Be Prepared - A Note From The Collection Agency

A happy New Year to one and all.

I want to send you a quick note with a warning of possible Federal Reserve action with regard to Federal Fund Rates.

Today saw an openly acknowledged meeting of the Presidents Working Group on Financial Markets and a follow on meeting with Pres Bush, attended by Mr Bernanke. Although the wires presented it as this:

"White House has confirmed Fed Chairman Ben Bernanke will be in the 1pm ET meeting update to Pres. Bush from the Working Grp. on Fincl. Mkts; that meeting is not about discussing possible stimulus programs." (my emphasis)

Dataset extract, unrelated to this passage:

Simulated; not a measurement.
{"formula": "C13H11ClN2O2", "space_group": "P-1", "property": "band gap", "method": {"name": "HSE06, without phonons or spin–orbit coupling, but for the values that name the coupling", "program": "dft", "known_error": "In our tests on crystals of molecules or rare-gas atoms, HSE06's gap was 2 to 4.6 eV narrower than our G₀W₀'s and 3.8 narrower than one measured band gap, though 0.3 above one edge of absorption."}, "notes": ["HSE06's band edges were sought on its k-mesh, at points where the ground state's bands lie at or near their edges, and where its own levels pointed to a narrower gap. So a place that symmetry doesn't fix is usually taken from those bands, and is only rough.", "Coordinates of k are in the reciprocal axes of the conventional cell."], "values": {"band_gap_eV": 4.2, "gap_type": "indirect", "valence_top_at": "zone-boundary point k = (0.5, 0, 0)", "conduction_bottom_at": "near k = (−0.26, 0.59, 0.06)", "least_direct_gap_eV": 4.24, "least_direct_gap_at": "near k = (0.3, 0.12, 0.25)", "band_gap_with_spin_orbit_eV": 4.2}, "structure": {"cell": {"a": 4.857, "b": 9.79, "c": 12.407, "alpha": 104.82, "beta": 95.93, "gamma": 99.66}, "sites": [["C", "2i", 0.0144, 0.0459, 0.3591], ["C", "2i", 0.098, 0.3981, 0.7699], ["C", "2i", 0.1175, 0.3619, 0.9554], ["C", "2i", 0.155, 0.7305, 0.0818], ["C", "2i", 0.1612, 0.693, 0.2673], ["C", "2i", 0.1749, 0.8566, 0.6659], ["C", "2i", 0.2607, 0.7538, 0.5814], ["C", "2i", 0.2893, 0.7552, 0.189], ["C", "2i", 0.287, 0.8676, 0.7772], ["C", "2i", 0.3125, 0.7253, 0.3832], ["C", "2i", 0.4525, 0.6719, 0.6083], ["C", "2i", 0.4761, 0.7864, 0.8056], ["C", "2i", 0.4392, 0.3116, 0.2804], ["H", "2i", 0.0567, 0.2646, 0.5527], ["H", "2i", 0.1102, 0.0627, 0.6539], ["H", "2i", 0.171, 0.037, 0.302], ["H", "2i", 0.1258, 0.0828, 0.4451], ["H", "2i", 0.2092, 0.4544, 0.7176], ["H", "2i", 0.2469, 0.7808, 0.0221], ["H", "2i", 0.2886, 0.3742, 0.2588], ["H", "2i", 0.4218, 0.4953, 0.9035], ["H", "2i", 0.4962, 0.8253, 0.2165], ["H", "2i", 0.4408, 0.2004, 0.1074], ["H", "2i", 0.5196, 0.5976, 0.5406], ["O", "2i", 0.2566, 0.3894, 0.0514], ["O", "2i", 0.4263, 0.2517, 0.599], ["N", "2i", 0.1504, 0.7315, 0.4667], ["N", "2i", 0.2265, 0.4244, 0.8763], ["Cl", "2i", 0.1869, 0.9904, 0.8871]], "relaxed_in": "r²SCAN+rVV10", "starting_structure": "a measured one from the Crystallography Open Database"}, "ground_state": {"method": "r²SCAN+rVV10", "program": "dft", "energy_above_hull_meV_per_atom": 221, "band_gap_eV": 3.38, "magnetic_order": "none"}, "notes_on_the_results": {"notes": ["Spin–orbit coupling doesn't change the gap in r²SCAN on this structure, and so is taken not to change HSE06's.", "The remaining notes are on the crystal's structure and ground state.", "Its volume ends 7% smaller than in the measured structure from which it began. The calculation leaves out thermal and zero-point expansion."]}, "run_times": {"this_property": ["HSE06 single point with band energies (58 atoms, 12 k-points, bands at 6 k-points): 26 s on 16 vCPUs (AMD EPYC).", "r²SCAN single point, 2 runs (58 atoms): 13 s (20 k-points) and 25 s (84 k-points) on 16 vCPUs (Intel Xeon).", "r²SCAN single point with band energies, 2 runs (58 atoms, 20 k-points): 21 s (bands at 102 k-points) and 34 s (bands at 52 k-points) on 16 vCPUs (Intel Xeon).", "r²SCAN+SOC single point with band energies (58 atoms, 20 k-points, with a search for the band edges over many further k-points): 34 s on 16 vCPUs (Intel Xeon).", "Together these used 41 vCPU-minutes.", "Of these, the runs added for a study of the band edges with spin–orbit coupling (methods run: r²SCAN, r²SCAN+SOC) used 34 vCPU-minutes.", "A calculation may also rest on runs that weren't added for it."]}}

With the likes of Goldman Sachs being quoted as follows:


"US ECON: It's official, Goldman says they expect a 50bps rate cut by the fed AT or BEFORE the Jan 30 FOMC. But, they say an intermeeting cut would "probably require a major downside surprise in consumer spending within the next ten days." (MNI)

I believe the Fed may cut rates as early as Monday, before the markets open. They will probably cut by 0.25% with a further 0.25% at the scheduled Fed meeting.

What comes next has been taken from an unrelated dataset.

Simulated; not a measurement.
{"formula": "Sr2AgAu3As4", "space_group": "P-4m2", "property": "electric field gradients and quadrupole couplings", "method": {"name": "r²SCAN", "program": "dft", "known_error": "In our tests on 74 crystals, 83 quadrupole couplings of various elements lay typically 10% from the measured ones, and within 25% four times in five, though small ones can be far off."}, "notes": ["The gradients are for atoms at rest. Vzz is the tensor's principal value of largest size. A coupling is the size of eQVzz/h, for the isotope's tabulated quadrupole moment Q (Stone, IAEA, INDC(NDS)-0833, 2021). A site's number counts its element's sites in the structure's order. The gradients are calculated with harder PAW data than usual, which can change the gradients at elements other than Au by about a tenth.", "Spin–orbit coupling is left out, which can move the gradients at and beside Au. In our tests it moved some heavy elements' by next to nothing, and Bi's in Bi₂Se₃ by over half."], "caution": "Some of these results are doubtful; see the notes after them.", "values": {"sites": {"Sr": {"Vzz_1e21_V_per_m2": 1.15, "asymmetry": 0.07, "isotope": "87Sr", "quadrupole_coupling_size_MHz": 8.47, "highest_NQR_line_MHz": 1.41}, "Ag": {"Vzz_1e21_V_per_m2": -0.8, "asymmetry": 0.0}, "As1": {"Vzz_1e21_V_per_m2": -14.6, "asymmetry": 0.0, "isotope": "75As", "quadrupole_coupling_size_MHz": 110, "highest_NQR_line_MHz": 55.0}, "As2": {"Vzz_1e21_V_per_m2": -15.1, "asymmetry": 0.0, "isotope": "75As", "quadrupole_coupling_size_MHz": 114, "highest_NQR_line_MHz": 56.8}, "As3": {"Vzz_1e21_V_per_m2": -6.99, "asymmetry": 0.01, "isotope": "75As", "quadrupole_coupling_size_MHz": 52.5, "highest_NQR_line_MHz": 26.3}}}, "structure": {"cell": {"a": 4.524, "c": 10.847}, "sites": [["Sr", "2g", 0, 0.5, 0.2477], ["Ag", "1a", 0, 0, 0], ["Au", "1b", 0.5, 0.5, 0], ["Au", "2g", 0, 0.5, 0.6305], ["As", "1c", 0.5, 0.5, 0.5], ["As", "1d", 0, 0, 0.5], ["As", "2g", 0, 0.5, 0.8629]], "relaxed_in": "r²SCAN", "starting_structure": "a calculated one from the Alexandria database"}, "ground_state": {"method": "r²SCAN", "program": "dft", "energy_above_hull_meV_per_atom": 92, "magnetic_order": "none"}, "notes_on_the_results": {"notes": ["By Löwdin's projections, Au1's d orbitals hold 9.69 electrons, and dxy + dx²−y² − (dxz + dyz)/2 − dz² is +0.03, with z along the axis of Vzz; Au2's d orbitals hold 9.57 electrons, and dxy + dx²−y² − (dxz + dyz)/2 − dz² is +0.01, with z along the axis of Vzz. These counts move charge from anions to cations, so they compare only between sites with like neighbours, and to about 0.03 electron. A positive imbalance makes Vzz more positive, but uneven p orbitals, which aren't counted, often outweigh it.", "At Sr, Ag, As1, As2 and As3, a coarser mesh of k-points may change the gradient by up to a quarter, or by 0.04 × 10²¹ V/m² where it is small."]}, "run_times": {"this_property": ["r²SCAN single point with electric field gradients (10 atoms, 1,690 k-points, 800 eV cutoff): 54 s on 16 vCPUs (AMD EPYC).", "r²SCAN single point with electric field gradients (10 atoms, 784 k-points, 800 eV cutoff): 4.3 min on 4 vCPUs (Intel Xeon).", "r²SCAN single point (10 atoms, 384 k-points): 80 s on 4 vCPUs (Intel Xeon).", "Together these used 37 vCPU-minutes."]}}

These are dangerous times, the quickening pace of the slowdown in the economy is a surprise to the Fed et al. Ensure your strategy is adjusted accordingly.





1 comment:

Anonymous said...

Maybe the markets (and me?) are in for a surprise?

GLADWYNE, PENNSYLVANIA (Thomson Financial) - The head of the Philly Fed, Charles Plosser, today raised the possibility of a stagflation threat to the US economy.

"Although I am expecting slow economic growth for several quarters, we should not rely on slow growth to reduce inflation," the Philadelphia Federal Reserve Bank president warned in a speech here.

"Indeed, the 1970s should be a sufficient reminder that slow growth and falling inflation do not necessarily go hand in hand."

Plosser, who has a vote on the rate-setting Federal Open Market Committee this year, warned that he is getting increasingly worried about inflation.

"Recent data suggest that inflation is becoming more broad-based," he said, "And recent increases do not appear to be solely related to the rise in energy prices. Consequently I see more worrisome signs of underlying price pressures."

Plosser also used today's speech to draw a clear line between what the Fed should do to stabilize the economy and what it should do to stabilize financial markets.

He believes the Fed's three rate cuts will take time to work through the economy and that in the meantime growth will slow.

"Since monetary policy's effects on the economy occur with a lag, there is little monetary policy can do today to change economic activity in the first half of 2008."

In the meantime, "we will get some bad economic numbers from various sectors of the economy in the coming months," he added.

But beyond the immediate short term, Plosser was more optimistic. He reckons the economy will "improve appreciably by the third and fourth quarters of 2008, and that is when any monetary policy action today will begin to have noticeable effects."

On the credit market front, the Fed's new Term Auction Facility (TAF) program should help stabilize financial markets and provide liquidity when the interbank lending markets "are under stress and not functioning smoothly," he added.

Plosser said early evidence suggests the first two 20 bln usd auctions were successful. Two more have been scheduled later this month.

The key point, he said, is that "the TAF did not change the stance of monetary policy. The Fed actually withdrew funds through open market operations as it injected term liquidity through the TAF."

Plosser was already known as one of the inflation "hawks" among the regional Fed bank presidents. His analysis confirms a preference for avoiding further rate cuts and the risk of further inflation as long as financial markets problems do not pose a danger to the rest of the economy.